In practice, few programmers accept the idea that their program is
"illegal", yet that compilers accept and generate "correct" code for that
program without complaint.  Better then, to declare such programs as
"implementation dependent" so that we can warn programmer that such 
programs may not compile on some compiler some day in the future.

|2) References are conceptually aliases, not pointers.  Although they have
|traditionally been implemented as pointers, there is no need for them to be;
|a globally-optimizing compiler might well replace a number of references
|with direct addressing.  If the nature of a reference is strictly a name for
|an object, a "null reference" is an oxymoron.  It confuses the concept and
|the implementation.

The basic problem I see with this approach is it denies people the
use of references to solve problems with pointers.  See the issues
coming from the ANSI-C numerical group regards restricted pointers
for one such example of people trying to solve problems with "C" pointers.

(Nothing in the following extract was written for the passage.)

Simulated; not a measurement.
{"series": "Core levels after adsorption of SiMe3(NC4H8) on the metals, nitrides and oxides that meet in selective deposition", "what_changes": "the surface", "about": "These values are gathered from the members' own records, and the series may have further members that aren't given here. A pair of members is compared in the methods that have both. The methods disagree on it if two put it in opposite orders, each by more than any stated margin, and it's otherwise too close to tell if one is within that margin. Signs are counted likewise. A percentage is null where the mean size is within the margin. Agreement between methods doesn't show that they're right.", "quantities": [{"quantity": "Si 2p3/2 binding energy from the Fermi level, in eV", "methods_and_checks": ["Plane-wave PAW DFT in VASP 6.6.1, as the difference of total energies with and without a core hole, corrected on a surface for the hole's periodic images. Each functional takes the same structure, which r²SCAN+rVV10 in our DFT code relaxed, mostly from a learned potential's proposal. Each element's binding energies are tied to one measured line, so the functionals' agreement on their size shows little, and it's their changes between members that test them. A member with unlike atoms of an element gives the sort that its note names. Outside metals each face has its own zero, its vacuum level, so a change of binding energy between faces includes that of their potentials, and spectra wouldn't show it as it stands. Members can differ in their site and coverage, and their own records have the known errors."], "members": [{"member": "bare Ru(0001)", "note": "2p3/2 of Si in SiMe3(NC4H8), bonded to N and 3 C; its own record has a doubt; its sort is unchecked against measurements", "r²SCAN": 101.11, "RPBE": 101.05, "PBEsol": 100.96}, {"member": "Ru(0001), with a quarter layer of O in hcp hollows (2×2)", "note": "2p3/2 of Si in SiMe3(NC4H8), bonded to N and 3 C; its own record has a doubt; its sort is unchecked against measurements", "r²SCAN": 100.52, "RPBE": 100.55, "PBEsol": 100.46}, {"member": "bare TiN(100)", "note": "2p3/2 of Si in SiMe3(NC4H8), bonded to N and 3 C; its own record has a doubt; its sort is unchecked against measurements", "r²SCAN": 102.53, "RPBE": 102.36, "PBEsol": 102.28}], "agreement": {"margin": 0.1, "all methods": {"on_each_member's_sign": {"agree": 3, "disagree": 0}, "on_each_pair's_order": {"agree": 3, "disagree": 0}}, "RPBE against r²SCAN": {"on_each_member's_sign": {"agree": 3, "disagree": 0}, "on_each_pair's_order": {"agree": 3, "disagree": 0}, "mean_difference": -0.0667, "mean_absolute_difference_as_percent_of_the_mean_size": 0.1, "mean_absolute_difference_in_changes_between_members_as_percent_of_their_mean_size": 10.0}, "PBEsol against r²SCAN": {"on_each_member's_sign": {"agree": 3, "disagree": 0}, "on_each_pair's_order": {"agree": 3, "disagree": 0}, "mean_difference": -0.153, "mean_absolute_difference_as_percent_of_the_mean_size": 0.2, "mean_absolute_difference_in_changes_between_members_as_percent_of_their_mean_size": 9.5}}}, {"quantity": "shift of the named atom's line from the free molecule's, in eV", "methods_and_checks": ["Plane-wave PAW DFT in VASP 6.6.1, as the difference of total energies with and without a core hole, corrected on a surface for the hole's periodic images. Each functional takes the same structure, which r²SCAN+rVV10 in our DFT code relaxed, mostly from a learned potential's proposal. Each element's binding energies are tied to one measured line, so the functionals' agreement on their size shows little, and it's their changes between members that test them. A member with unlike atoms of an element gives the sort that its note names. Outside metals each face has its own zero, its vacuum level, so a change of binding energy between faces includes that of their potentials, and spectra wouldn't show it as it stands. Members can differ in their site and coverage, and their own records have the known errors."], "members": [{"member": "bare Ru(0001)", "note": "2p3/2 of Si in SiMe3(NC4H8), bonded to N and 3 C; counted from free SiMe3(NC4H8)'s Si bonded to N and 3 C; its own record has a doubt; its sort is unchecked against measurements", "r²SCAN": 0.46, "RPBE": 0.29, "PBEsol": 0.43}, {"member": "Ru(0001), with a quarter layer of O in hcp hollows (2×2)", "note": "2p3/2 of Si in SiMe3(NC4H8), bonded to N and 3 C; counted from free SiMe3(NC4H8)'s Si bonded to N and 3 C; its own record has a doubt; its sort is unchecked against measurements", "r²SCAN": 0.03, "RPBE": -0.06, "PBEsol": 0.06}, {"member": "bare TiN(100)", "note": "2p3/2 of Si in SiMe3(NC4H8), bonded to N and 3 C; counted from free SiMe3(NC4H8)'s Si bonded to N and 3 C; its own record has a doubt; its sort is unchecked against measurements", "r²SCAN": -0.46, "RPBE": -0.64, "PBEsol": -0.52}, {"member": "hydroxylated monoclinic HfO₂(-111), with 2.3 terminal OH and 2.3 bridging OH per nm²", "note": "2p3/2 of Si in SiMe3(NC4H8), bonded to N and 3 C; counted from free SiMe3(NC4H8)'s Si bonded to N and 3 C; its sort is unchecked against measurements", "r²SCAN": 0.21, "HSE06": 0.23, "PBEsol": 0.17}, {"member": "amorphous SiO₂ with 4.1 OH per nm²", "note": "2p3/2 of Si in SiMe3(NC4H8) (which has no bond to the surface), bonded to N and 3 C; counted from free SiMe3(NC4H8)'s Si bonded to N and 3 C; its sort is unchecked against measurements", "r²SCAN": 0.67, "HSE06": 0.68, "PBEsol": 0.64}, {"member": "α-cristobalite SiO₂(101) with 4.9 single silanols per nm²", "note": "2p3/2 of Si in SiMe3(NC4H8) (which has no bond to the surface), bonded to N and 3 C; counted from free SiMe3(NC4H8)'s Si bonded to N and 3 C; its sort is unchecked against measurements", "r²SCAN": 0.35, "HSE06": 0.34, "PBEsol": 0.3}], "agreement": {"margin": 0.1, "all methods": {"on_each_member's_sign": {"agree": 5, "disagree": 0, "too_close_to_tell": 1}, "on_each_pair's_order": {"agree": 15, "disagree": 0}}, "PBEsol against r²SCAN": {"on_each_member's_sign": {"agree": 5, "disagree": 0, "too_close_to_tell": 1}, "on_each_pair's_order": {"agree": 15, "disagree": 0}, "mean_difference": -0.03, "mean_absolute_difference_as_percent_of_the_mean_size": 11.0, "mean_absolute_difference_in_changes_between_members_as_percent_of_their_mean_size": 7.3}, "RPBE against r²SCAN": {"on_each_member's_sign": {"agree": 2, "disagree": 0, "too_close_to_tell": 1}, "on_each_pair's_order": {"agree": 3, "disagree": 0}, "mean_difference": -0.147, "mean_absolute_difference_as_percent_of_the_mean_size": 46.3, "mean_absolute_difference_in_changes_between_members_as_percent_of_their_mean_size": 9.8}, "HSE06 against r²SCAN": {"on_each_member's_sign": {"agree": 3, "disagree": 0}, "on_each_pair's_order": {"agree": 3, "disagree": 0}, "mean_difference": 0.00667, "mean_absolute_difference_as_percent_of_the_mean_size": 3.3, "mean_absolute_difference_in_changes_between_members_as_percent_of_their_mean_size": 6.5}}}, {"quantity": "N 1s binding energy from the Fermi level, in eV", "methods_and_checks": ["Plane-wave PAW DFT in VASP 6.6.1, as the difference of total energies with and without a core hole, corrected on a surface for the hole's periodic images. Each functional takes the same structure, which r²SCAN+rVV10 in our DFT code relaxed, mostly from a learned potential's proposal. Each element's binding energies are tied to one measured line, so the functionals' agreement on their size shows little, and it's their changes between members that test them. A member with unlike atoms of an element gives the sort that its note names. Outside metals each face has its own zero, its vacuum level, so a change of binding energy between faces includes that of their potentials, and spectra wouldn't show it as it stands. Members can differ in their site and coverage, and their own records have the known errors."], "members": [{"member": "bare Ru(0001)", "note": "1s of N in SiMe3(NC4H8), bonded to 2 C and Si, and to Ru of the surface; its sort is unchecked against measurements", "r²SCAN": 399.06, "RPBE": 399.06, "PBEsol": 399.14}, {"member": "Ru(0001), with a quarter layer of O in hcp hollows (2×2)", "note": "1s of N in SiMe3(NC4H8), bonded to 2 C and Si; its sort is unchecked against measurements", "r²SCAN": 398.04, "RPBE": 398.09, "PBEsol": 398.16}, {"member": "bare TiN(100)", "note": "1s of N in SiMe3(NC4H8), bonded to 2 C and Si, and to Ti of the surface; its own record has a doubt; its sort is unchecked against measurements", "r²SCAN": 400.32, "RPBE": 400.2, "PBEsol": 400.25}], "agreement": {"margin": 0.1, "all methods": {"on_each_member's_sign": {"agree": 3, "disagree": 0}, "on_each_pair's_order": {"agree": 3, "disagree": 0}}, "RPBE against r²SCAN": {"on_each_member's_sign": {"agree": 3, "disagree": 0}, "on_each_pair's_order": {"agree": 3, "disagree": 0}, "mean_difference": -0.0233, "mean_absolute_difference_as_percent_of_the_mean_size": 0.0, "mean_absolute_difference_in_changes_between_members_as_percent_of_their_mean_size": 7.5}, "PBEsol against r²SCAN": {"on_each_member's_sign": {"agree": 3, "disagree": 0}, "on_each_pair's_order": {"agree": 3, "disagree": 0}, "mean_difference": 0.0433, "mean_absolute_difference_as_percent_of_the_mean_size": 0.0, "mean_absolute_difference_in_changes_between_members_as_percent_of_their_mean_size": 8.3}}}, {"quantity": "C 1s binding energy from the Fermi level, in eV", "methods_and_checks": ["Plane-wave PAW DFT in VASP 6.6.1, as the difference of total energies with and without a core hole, corrected on a surface for the hole's periodic images. Each functional takes the same structure, which r²SCAN+rVV10 in our DFT code relaxed, mostly from a learned potential's proposal. Each element's binding energies are tied to one measured line, so the functionals' agreement on their size shows little, and it's their changes between members that test them. A member with unlike atoms of an element gives the sort that its note names. Outside metals each face has its own zero, its vacuum level, so a change of binding energy between faces includes that of their potentials, and spectra wouldn't show it as it stands. Members can differ in their site and coverage, and their own records have the known errors."], "members": [{"member": "bare Ru(0001)", "note": "1s of C in SiMe3(NC4H8), bonded to 2 H, N and C; its sort is unchecked against measurements", "r²SCAN": 285.59, "RPBE": 285.53, "PBEsol": 285.49}, {"member": "Ru(0001), with a quarter layer of O in hcp hollows (2×2)", "note": "1s of C in SiMe3(NC4H8), bonded to 2 H, N and C; the mean of 1 at 285.46 and 1 at 285.12 in r²SCAN; its own record has a doubt; its sort is unchecked against measurements", "r²SCAN": 285.29, "RPBE": 285.3, "PBEsol": 285.26}, {"member": "bare TiN(100)", "note": "1s of C in SiMe3(NC4H8), bonded to 3 H and Si; its own record has a doubt; its sort is unchecked against measurements", "r²SCAN": 285.68, "RPBE": 285.56, "PBEsol": 285.51}], "agreement": {"margin": 0.1, "all methods": {"on_each_member's_sign": {"agree": 3, "disagree": 0}, "on_each_pair's_order": {"agree": 2, "disagree": 0, "too_close_to_tell": 1}}, "RPBE against r²SCAN": {"on_each_member's_sign":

I propose then, that two problems of references need to be "fixed" so 
that they can be generally used to work around the problems with "C"
pointers.

1) A non-const, re-initable reference be introduced.  As Bjarne as pointed
out this would require the introduction of new syntax to represent 
reference re-initting -- introducing a new ":=" operator to represent
reference re-initting would be one such solution.  Then, the present
const references could continue to be const references that would allow
no possibility of re-initting.  You could even continue to make the
present const reference the default if you allowed the ~const syntax
to explicitly declare references that are re-assignable.

2) Allow overloadable operator dot so that reference syntax can be used
where, in fact, people are implementing smart references -- even though 
today they might mistakenly call them "smart pointers."